It’s Halloween, Huskies. And if the wind isn’t enough to scare you away from class today, we’re here to lay down the real scary shit that goes on here. Take a shot if these things have (or haven’t) happened to you (yet).

10.) I can’t move, breathe, speak or hear and it’s so dark all the time. I don’t know why I took a class in Arjona.

9.) She still had five minutes to upload her paper to Blackboard. “Can not connect to UCONN-SECURE.”

8.) He picked up the phone, and a slithery voice whispered “seven days.” He wished the Bursar’s Office would stop calling him to collect for unpaid tickets.
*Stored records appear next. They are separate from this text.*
At the DD-PBE0 on HSE06 geometries level, F on C's site next to a vacancy of Si in 4H-SiC (space group P63mc) (4H polytype, charge +2, spin 3/2, on the hexagonal site of Si and the quasi-cubic site of C, about Cs symmetry, nucleus: Si with 4 C at 1.85 to 1.90 Å, 1.85 Å from the atom with the most spin, mean of 2 alike, the higher in isotropic coupling's size of 2 such) (remark: a state with opposed spins is lower; not HSE06's ground state) shows a Voronoi spin population of the atom of 0.012 electrons. According to DD-PBE0 on HSE06 geometries, a Mn_Si center in Si (charge +1, spin 1, about Td symmetry, nucleus: Si with 4 Si at 2.35 to 2.36 Å, 3.88 Å from the atom with the most spin, mean of 12 alike) (remark: may be spin-contaminated) has a Voronoi spin population of the atom of -0.014 electrons.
Calculations on CoCu₅NiRu₃ (P4mm) (at 8 GPa) with r2SCAN (remark: doubtful) yield a volume of 11.8 A^3/atom.

Calculations on GeHf₂Si₂W (Cmmm) with PBEsol (remark: doubtful: it relaxed to a cell whose proportions differ from the given one's by over 8%) yield a volume of 16.3 A^3/atom.

With LDA+SOC, we obtain for H₆PdRb₂ (Fm3̄m) ((001) plane strained biaxially by +1%) a volume of 15.9 A^3/atom.

With MS2, we obtain for Cd₆S₂SeTe₃ (Cm) ((001) plane strained biaxially by +1%) a volume of 30.4 A^3/atom.

Calculations on InPd₂Sr (P6₃/mmc) with r2SCAN yield a volume of 23.9 A^3/atom.

Calculations on NbPt₆W (P4/mmm) with r2SCAN yield a volume of 15.5 A^3/atom.

Calculations on ordered Pb₂Bi₂Se₂.₅Te₂.₅ (Pm) ((001) plane strained biaxially by +0.8%) with GFN1-xTB (tight binding) yield a volume of 28.2 A^3/atom.

With rev-vdW-DF2, we obtain for HfPtSe₈Zr₂ (P2/m) a volume of 23.8 A^3/atom.

Calculations on Sc2Ti2O7 (Fd-3m) with PBEsol yield a volume of 10.6 A^3/atom.

With Stillinger-Weber (force field), we obtain for ordered Cd₀.₂₅Hg₀.₂₅Zn₀.₅Te (Pm) ((001) plane strained biaxially by +1.2%) a volume of 31.4 A^3/atom.

Calculations on Co₂Fe₄Ni₃Pt (Amm2) with PET-OMat-S (machine-learned potential) yield a volume of 11.7 A^3/atom.

Calculations on PbS₃Sn₂ (P3̄m1) (uniaxial strain ε = -1.5% along [11̄00]) with r2SCAN yield a volume of 25.1 A^3/atom.

With PET-MAD-S 1.6 (machine-learned potential), we obtain for Mo₃Nb₅ (P4/mmm) a volume of 17.3 A^3/atom.

Calculations on ordered Hg₀.₅Cd₀.₅S₀.₇₅Te₀.₂₅ (Cm) with PBEsol yield a volume of 27.3 A^3/atom.

Calculations on AlAuCu₂ (F4̄3m) with r2SCAN yield a volume of 13.7 A^3/atom.

With rVV10, we obtain for C₄HN₅ (P2₁/c) a volume of 12.2 A^3/atom. Experiment gives it a volume of 12.52 Å³/atom (110 K, diffraction).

ErSCl in Pmmn, #59, at 600 K / r2SCAN+rVV10 / frequency below which heat is carried (50%) 47 cm-1 / frequency below which heat is carried (90%) 130 cm-1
Computed values

According to r²SCAN, Mg2Ti2Ir2InAl [P-4m2] (+1% biaxial strain in the (001) plane) (remark: doubtful: two programs disagree under PBEsol) has an electron effective mass of 1.77 m0.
DFT results

formula	symmetry	case	theory	remark	result
SrAg2InGa	Imm2	neutral Ga interstitial, 25-atom cell	MS-B86bl	-	N(E) within ~0.4 eV of EF 0.395 states/eV per atom
Mg3Pd4Al2	P-3m1	Ag substituting for Pd (8-fold site), 1 in 16	DFT-r2SCAN	-	cell parameter a 4.382 Å; cell parameter along the c axis 8.388 Å; average nearest-neighbor distance at the 8-coordinate dopant site 2.718 Å; relative variation of the volume per atom 0.708 %
Mg2Cd2S3Te	R3m, #160	-	DFT-r2SCAN	-	cell parameter a 4.214 Å; cell parameter along the c axis 41.44 Å
ordered In0.5Al0.5Te(11-20) surface	R3m, #160	10.1 Å thick film	DFT-HSE06	-	calculated smallest direct gap 0.758 eV
Rh3Ni(100) surface	I4/mmm, #139	5.6 Å thick film	DFT-r2SCAN	doubtful	surface energy 2.58 J/m2
Pd8Si2S(110) surface	C2/m, #12	3.8 Å thick film	TM	doubtful: it includes the strain energy of another functional's geometry	surface energy 1.79 J/m2
ScHfRhCo	F-43m, #216	-	HISS	-	magnetization M 0.25 μB per atom
BaSn2Te3(100) surface	C2/c, #15	14.0 Å thick film	DFT (LDA)	doubtful: it includes the strain energy of another functional's geometry	surface energy 0.35 J/m2
Ba3LaTa2O9	P-3m1, #164	point defect Nb_Ta, 1 out of 6	r2SCAN-L	-	N(E) within ~0.4 eV of EF 0.220 states/eV per atom
NaScTiSnO6	R3, #146	-	MACE-MPA-0 (machine-learned potential)	-	volume 11.8 Å^3/atom
AuCu3-type YTl3	Pm-3m	-	OFR2	doubtful: it includes the strain energy of another functional's geometry	ΔHf -0.29 eV/atom
Lu6Al2N	Fm-3m, #225	-	r2SCAN+SOC	-	N(E) within ~0.4 eV of EF 0.722 states/eV per atom
SrLaAgSTe2(010) surface	Cmcm, #63	21.6 Å thick film	DFT-HSE06	-	average nearest-neighbour interatomic distance 2.811 Å; extent of the slab's atomic coordinates along the surface normal 19.91 Å; closest atom–atom distance 2.643 Å
BeAg2SnSe4(100) surface	I-4, #82	11.8 Å thick film	PET-OMat-S (machine-learned potential)	-	surface energy 0.55 J/m2
ScSe2	P-1, #2	two-dimensional crystal, 1-layer-thick film	HSE06+D3	-	cleaving energy 0.29 J/m2
Pt2CuAl(100) surface	I4/mmm, #139	6.0 Å thick film	SOGGA	-	N(E) within ~0.2 eV of EF 0.356 states/eV per atom
ReGe5N6O3	P1, #1	middle pair	DFT-HSE06	-	cell parameter a 7.585 Å; lattice parameter b 7.654 Å; cell parameter along the c axis 7.784 Å; shortest Re···Re pair distance d_min 4.385 Å
Ti4CuGaN2	P-6m2, #187	point defect Au_Cu, 1 out of 4	optB86b-vdW	-	N(E) within ~0.4 eV of EF 0.564 states/eV per atom
KScSe2(10-10) surface	P-3m1, #164	13.6 Å thick film	MS1	-	surface energy 0.41 J/m2
ordered W1.5Mo1.5Pt	P-4m2, #115	neutral point defect V_Pt (next to 4 Mo and 8 W), 32-atom host supercell	DFT-r2SCAN	-	N(E) within ~0.4 eV of EF 0.823 states/eV per atom
WMoSTe3	P3m1, #156	point defect Br_S (next to 3 Mo), 1 out of 6	SevenNet-l3i5 (machine-learned potential)	doubtful: it includes the strain energy of another functional's geometry	substitution energy 0.46 eV
V12Al3Ge	Pmmm, #47	neutral antisite vanadium on the Al sublattice (site 2 of 2), 32-atom host supercell	DFT-r2SCAN	-	N(E) within ~0.4 eV of EF 1.207 states/eV per atom
Hf2CrN3	Immm	(001) surface, 9.2 Å film	DFT-r2SCAN	-	surface energy 2.79 J/m2
Hf4AlC2Te	P-6m2, #187	neutral point defect Al_Hf (site 1 of 2), 32-atom host supercell, chemical potentials taken from the elemental phases	BLYP	doubtful: it includes the strain energy of another functional's geometry	E_form 1.98 eV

{"compound": "L10 FeNi (110)", "space_group": "P4/mmm, tetragonal", "system": "5.2 Å thin film", "method": "AM05", "net moment [μB per atom]": 1.71}
{"compound": "HfTaZr₂Ti₄Si₈", "space_group": "Cm, monoclinic", "method": "revTPSS", "remark": "doubtful: it includes the strain energy of another functional's geometry", "energy of mixing from HfZrTi2Si4 and TaZrTi2Si4 in the Pm structure [meV/atom]": -1.167}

DFT results

We ran LDA on TlGeP [P3m1] and found that its bulk modulus is 60 GPa. We ran PET-OMAD-S (machine-learned potential) on Mg<sub>3</sub>SSe<sub>2</sub> [Immm] and found that its bulk modulus is 65 GPa.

Compound  Case  Functional  Remark  Decadic logarithm of the ZPVE-corrected rate constant of the reverse reaction in s⁻¹ at 125 °C  Decadic logarithm of the ZPVE-corrected rate constant of the reverse reaction in s⁻¹ at 400 °C
Si dangling bond with two Si and one O back bonds near the interface of Si(001) with a HfO2/SiO2 stack  0.6 Å into the Si from interface 1, the upper (001) face of Si against SiO2, total charge 0, reaction: Si-H → bare Si + H in a nearby bond  r2SCAN + transition-state theory with a kT/h prefactor  one path at one site in one model; the products have a lower arrangement; the same calculation in HSE06 missed its lab check  5.2  8.6
regular Si-Si bond site in the near-interface region of SiO2 on (001)-oriented Si0.75Ge0.25 pseudomorphically strained to Si  1.6 Å into the Si0.75Ge0.25 from interface 1, total charge 0, reaction: Si-Si + HF → Si-F + H-Si  r2SCAN+rVV10 + transition-state theory with a kT/h prefactor  one path at one site in one model; the products have a lower arrangement; not checked against measurements  -6.4  1.7
regular Si-O bond near the interface of SiO2 on Si(001)  0.7 Å into the amorphous SiO2 from interface 1, total charge 0, reaction: among the atoms of Si-O + H2O, a step that breaks O-H and forms Si-O and O-H  r2SCAN + transition-state theory with a kT/h prefactor  one path at one site in one model; a more direct path may be much lower; not checked against measurements  9.9  11.4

7.) He managed to swim back to the surface of Mirror Lake. It’s surprising how fast ice reforms.

6.) The weed was starting to go into effect. But Blaze Pizza® was closed.

5.) The last place he remembered buying drinks was Ted’s. “Sorry, I’m not finding your card here,” the manager told him.

4.) I think I’ve finally gotten over my roommate’s death. I just wish someone would get him out of my Oaks apartment before he ruins the carpet.

3.) “That’s a great slutty homeless costume,” everyone on Fairfield Ave told her. She forgot it was halloween today.

2.) “I’m sorry,” said the Infirmary nurse. “you’re going to live.” 

1.)  A notification popped up, and she screamed. “The Black Sheep has posted to Buy and Sell.”